With reference to the question which the Commissioners have very properly raised in their original report (par. 57 and others), viz. whether acts of presumed recognition under the British Government, such as the issue of a passport from the Foreign Office to a gentleman, in which he is styled baron, or count, or marquis, or the mention of a similar title in a Despatch from a Secretary of State, or in a Government notice or other official document emanating from the Governor of the Colony, may be taken to have revived or perpetuated a title which has become extinct, or was otherwise without legal support, I feel able to give no other answer than that all such acts are altogether valueless for that purpose, and cannot be taken to have conferred, revived, perpetuated or confirmed any dignity which did not already rest upon an independent legal basis. It is only necessary to point out to you that no public officer, not even a Secretary of State, has the power of conferring titles of honour, for which the personal sanction of Her Majesty is each case is necessary; and even assuming such acts to have been done by British officials with full knowledge that the titles were non-existent, their want of power would prevent these acts of supposed recognition from having the slightest effect. (See:- “Correspondence and Report of the Commission appointed to enquire into the claims and grievances of the Maltese Nobility”, May 1878, presented to both Houses of Parliament by Command of Her Majesty (C.-2033.) (See Letter dated 30 April 1878 from the Secretary of State for the Colonies Hicks-Beach to Governor van Straubanzee (Report page 59-60)).

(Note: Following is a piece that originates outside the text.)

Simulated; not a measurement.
{"formula": "Y2FeCuC", "space_group": "P4/mmm", "property": "orbital make-up of the electronic states", "method": {"name": "r²SCAN, with Löwdin's projections of the states", "program": "our DFT code", "known_error": "In our tests on 61 crystals, our DFT code and VASP agreed within 0.05 eV on a centre and 1 point on a share nine times in ten, but another choice of orbitals often changes a share by 10 to 60% of itself, and typically moves a centre by 0.1 eV, or by 0.3 for an early metal's d and 0.7 for a metal's p."}, "notes": ["Our DFT code projects the states on free atoms' orbitals, made orthogonal by Löwdin's method, and our own script averages over energy, so counts and shares are approximate.", "A shell's centre is the mean energy of the middle 80% of its filled states, over all its element's atoms, and its marks are the means around their 10% and 90% points. Its count includes its share of the bonds, so a formally empty shell has one too.", "Energies are from the Fermi level, and states are counted down to −12 eV, or −17 for Y 4d and C 2p. A shell may have gaps between its marks, so its centre is a mean and needn't be a level. Weight in a distant band can pull a mark far out, and the centre too.", "Densities of states are of both spins, and are converged to about 5%, except beside narrow peaks and in dips. Those at the Fermi level are averaged over about 0.1 eV, so beside a steep edge they take in its tail.", "The rest of the states lies in shells that aren't named, such as most elements' outer s, or in no orbital, as between the atoms. Most metals' empty p shells aren't projected on, so their neighbours' counts and shares take in part of that weight.", "The d shell of Y is wide enough to take in part of the neighbours' states, so its weight in the filled states and at the Fermi level can be too high.", "The remaining notes are on the crystal's structure and ground state.", "r²SCAN puts the magnetic metals Cr, Fe and Co too low in energy beside many of their compounds, so one that has been made can seem unstable, most of all where that element is among its competing phases.", "r²SCAN can give a metal moments that are too large, or that the real one lacks, and can choose the wrong order."], "structure": {"cell": {"a": 4.939, "c": 3.695}, "sites": [["Y", "2e", 0, 0.5, 0.5], ["Fe", "1a", 0, 0, 0], ["Cu", "1c", 0.5, 0.5, 0], ["C", "1b", 0, 0, 0.5]], "relaxed_in": "r²SCAN", "starting_structure": "a calculated one from the Alexandria database"}, "values": {"filled_shells": {"Y 4d": {"electrons_per_atom": 2.1, "centre_eV": -2.14, "lower_mark_eV": -5.9, "upper_mark_eV": -0.4}, "Fe 3d": {"electrons_per_atom": 6.7, "centre_eV": -2.31, "lower_mark_eV": -4.4, "upper_mark_eV": -0.7}, "Cu 3d": {"electrons_per_atom": 9.7, "centre_eV": -2.87, "lower_mark_eV": -3.2, "upper_mark_eV": -2.4}, "C 2p": {"electrons_per_atom": 3.5, "centre_eV": -3.12, "lower_mark_eV": -5.0, "upper_mark_eV": -1.3}}, "states_at_the_fermi_level_per_eV_per_atom": 0.4, "mean_states_per_eV_per_atom_in_ranges_from_the_fermi_level": {"−1.5 to 0 eV": 0.64, "−0.3 to 0 eV": 0.35, "0 to 0.3 eV": 0.62, "0 to 1.5 eV": 0.51}, "shares_at_the_fermi_level_percent": {"Y 4d": 50, "Fe 3d": 19, "Cu 3d": 4, "C 2p": 3, "the rest": 24}, "states_at_the_fermi_level_per_eV_per_atom_of_its_element": {"Y 4d": 0.5, "Fe 3d": 0.39, "Cu 3d": 0.075, "C 2p": 0.061}}, "ground_state": {"method": "r²SCAN", "program": "our DFT code", "energy_above_hull_meV_per_atom": 26, "magnetic_order": "antiferromagnetic"}, "notes_on_the_results": {"notes": ["Within 1.5 eV of the Fermi level the density of states, per eV and atom and averaged over about 0.1 eV, is highest (1.24) at −0.75 eV. It stays above half of that from −0.93 to −0.43 eV. Within 1.5 eV of the Fermi level it is lowest (0.30) at +1.45 eV."]}, "run_times": {"this_property": ["Our DFT code, r²SCAN single point with density of states (10 atoms, 245 k-points, 1,521-point k-mesh for the density of states, spin-polarised): 21 s on 16 vCPUs (AMD EPYC)."]}}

Undeterred, the claimant Calcedonio Azzopardi, junior pursued his claim to the title which was granted to his great-grand-father. Calcedonio also published a pamphlet dated 1883 entitled “Carteggio sul titolo di casa Azopardi” where he set out various reasons why his claim should be accepted. In the same year, 1883, a Committee of five Titolati (namely Ciantar, Apap Bologna, De Piro, Manduca and Delicata) recommended to the British Secretary of State for the Colonies as follows Baron Vincenzo died in 1857, after a personal, peaceful possession of nearly 60 year. Calcedonio Azopardi, the junior, succeeded to the paternal rights, in whose person both titles of ‘primogenitor’ and that of possessor of the ‘Primogenitura’ are united; he peacefully held the dignity of Barone diBuleben for the long period of more than 20 years, until unfortunately the Executive Government, without any solid reason, and not in pursuance of a legal action brought before by people that had an interest to sustain the determination of the title of Barone di Buleben, gave him to understand that this title had been for a long time extinct, and what is more remarkable and strange, that it had determined before Baron Vincenzo his father had succeeded to this dignity. Owing to the abovestated reasons it is hoped that the decision, emanated not under the authority of a court of justice, nor delivered on the suit of persons legally interested in the matter, be over-ruled, that ample justice may be done o Baron Calcedonio Azopardi the junior, his sons and descendants by authorizing them, through the grace and favour of the Crown, to hold the said title of Barone di Buleben as it was held previously and possessed by the ‘Primogeniti’ Azopardi possessors of the ‘Primogenitura’ and the memorialist Baron Calcedonio to have his name duly entered in the official list of Titolati.

This recommendation was accepted by the Secretary of State for the Colonies “without prejudice to any decision of a competent court of law”. See:- “Report of the Committee of Privileges of the Maltese Nobility on the claims of certain members of that body with the Secretary of State’s Reply, August 1883, presented to both Houses of Parliament by Command of Her Majesty (C-3812). (See Doc. 1. “Report” Paras. 2-32; and Doc. 2 “Reply”).

It remains debatable “purely on the basis of the latter recommendation” whether this title can lawfully be inherited through the female line, and/or whether the title can be held by a female. In any event, it is clear that no one can validly claim this title solely on the basis of the grant of 1777 as extended in 1788.